__Task brief__
Check each line of the data below for the string "theoretical", then state how many have it and nothing else.
++++ Source material ++++
Simulation summary

1. lanthanum tantalum oxide La6TaO12 in R-3: r²SCAN net spin moment 0.05 μ_B/atom
2. titanium molybdenum sulfide TiMoS3 in P2_1/m: r²SCAN theoretical density 4.70 g/cm^3, ΔE vs. competing phases 30 meV/atom, E_coh 5.07 eV atom⁻¹, DOS at E_F 0.35 per eV per atom
3. intermetallic La2Pb3 in P-1: r²SCAN lowest formation energy of an A_B + B_A antisite defect pair 1.70 eV
4. O-phase Ti2NbAl, (1 1 0) slab: r²SCAN work function 4.02 eV
5. intermetallic ErCo2In in Pmma: r²SCAN lowest formation energy of an A_B + B_A antisite defect pair 1.34 eV
6. scandium sulfide Sc2S3 in Fddd, point defect Mg_Sc: the study of a defect (r2SCAN, along one configuration coordinate) full width at half-maximum (FWHM) of the defect-related PL band at 300 K 0.42 eV, defect Huang-Rhys factor S 17.5
7. ordered Ge0.25Si0.75 in P-4m2, point defect Cu_i: the study of a defect (r2SCAN, against HSE06's band edges) defect formation energy E_f (E_F at midgap, most favorable chemical potentials) 1.60 eV, interstitial formation energy at mid-gap (elemental reference) 1.50 eV
8. In2O3 in Pbcn, (100) surface: r²SCAN surface energy 1.28 J/m2
9. Na2SiTeO6 in R3, (0001) slab: r²SCAN electron affinity E_ea calculated with a semilocal XC functional 0.67 eV, IE (semilocal DFT) 4.79 eV
10. BaSrGdBiO6 in P2_1: r2SCAN+rVV10 G 64 GPa, Young's modulus 164 GPa
11. barium vanadium oxide BaV10O15 in Cmce: r2SCAN+U G 91 GPa, Young's modulus 233 GPa
12. LaPt2Al2 in P4/nmm, (100) surface: GGA-PBEsol surface energy 1.33 J/m2
13. Bi2AsS2 in P-1, (0 0 1) slab: r2SCAN+D4 ionization potential (IP) 5.97 eV
14. double perovskite La2NiRuO6: r2SCAN+U maximum on-site magnetic moment 1.66 μ_B, saturation magnetization 0.00 T, energy gain of the FM state over the most stable alternative spin configuration -13 meV per magnetic atom
15. intermetallic ScRh2Sn2 in Pmmn, (1 0 1) slab: r²SCAN work function 4.45 eV
16. strontium gallium nitride Sr6Ga5N in R-3c: r²SCAN V/N 27.6 Å³ per atom
17. scandium selenide Sc6Se5 in C2/m: r2SCAN+rVV10 G 39 GPa, Young's modulus 101 GPa
18. zirconium platinum nitride Zr4Pt2N in Fd-3m: r²SCAN net spin moment 0.00 μ_B/atom
19. K2PbCl4 in Pbam: r2SCAN+rVV10 theoretical electronic band gap 3.65 eV
20. Cs2Cu2TiTe4 in C222: r2SCAN+rVV10 G 17 GPa, Young's modulus 43 GPa
21. barium niobium oxide Ba3Nb2O8 in C2/c, no spin: r²SCAN formation energy per atom -3.16 eV atom⁻¹
22. praseodymium rhenium oxide Pr3Re2O9 in P-1: HSE06, of the electrons alone, at long wavelengths double refraction 0.113, optical refractive index 2.249
23. intermetallic CaLa5Sn3 in P6_3/mcm: r²SCAN theoretical density 6.24 g/cm^3, ΔE vs. competing phases 16 meV/atom, E_coh 4.23 eV atom⁻¹, DOS at E_F 0.56 per eV per atom
24. Sr3Si2As4 in C2/c: r2SCAN+rVV10 net spin moment 0.00 μ_B/atom
25. MnP-type RhSb: r²SCAN V/N 18.6 Å³ per atom; vs experimental value: volume = 18.23 Å³/atom (diffraction)
26. walstromite (BaCa2Si3O9): r²SCAN optical dielectric constant calculated with r2SCAN 2.88
27. manganese beryllium tin antimonide MnBe7Sn8Sb16 in I-4: r²SCAN formation energy per atom -0.03 eV atom⁻¹
28. neodymium iron oxide NdFeO3 in Pnma, (1 0 0) slab: HSE06, as a correction to r2SCAN (remark: 4f levels left out) electron affinity χ calculated with HSE06 3.09 eV, ionization potential from the HSE06 hybrid functional 6.72 eV
29. barium oxide Ba4O3 in R-3m, (0001) slab: r²SCAN work function 3.45 eV
30. rock-salt ZrC: r2SCAN+rVV10 theoretical electronic band gap 0.00 eV
31. PrNi2GeP in P4/nmm: r²SCAN G 62 GPa, Young's modulus 160 GPa
32. strontium gallium phosphide Sr3Ga2P4 in C2/c: HSE06 theoretical smallest direct gap 1.88 eV, theoretical E_g (with SOC) 1.78 eV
++++
__Response below__
5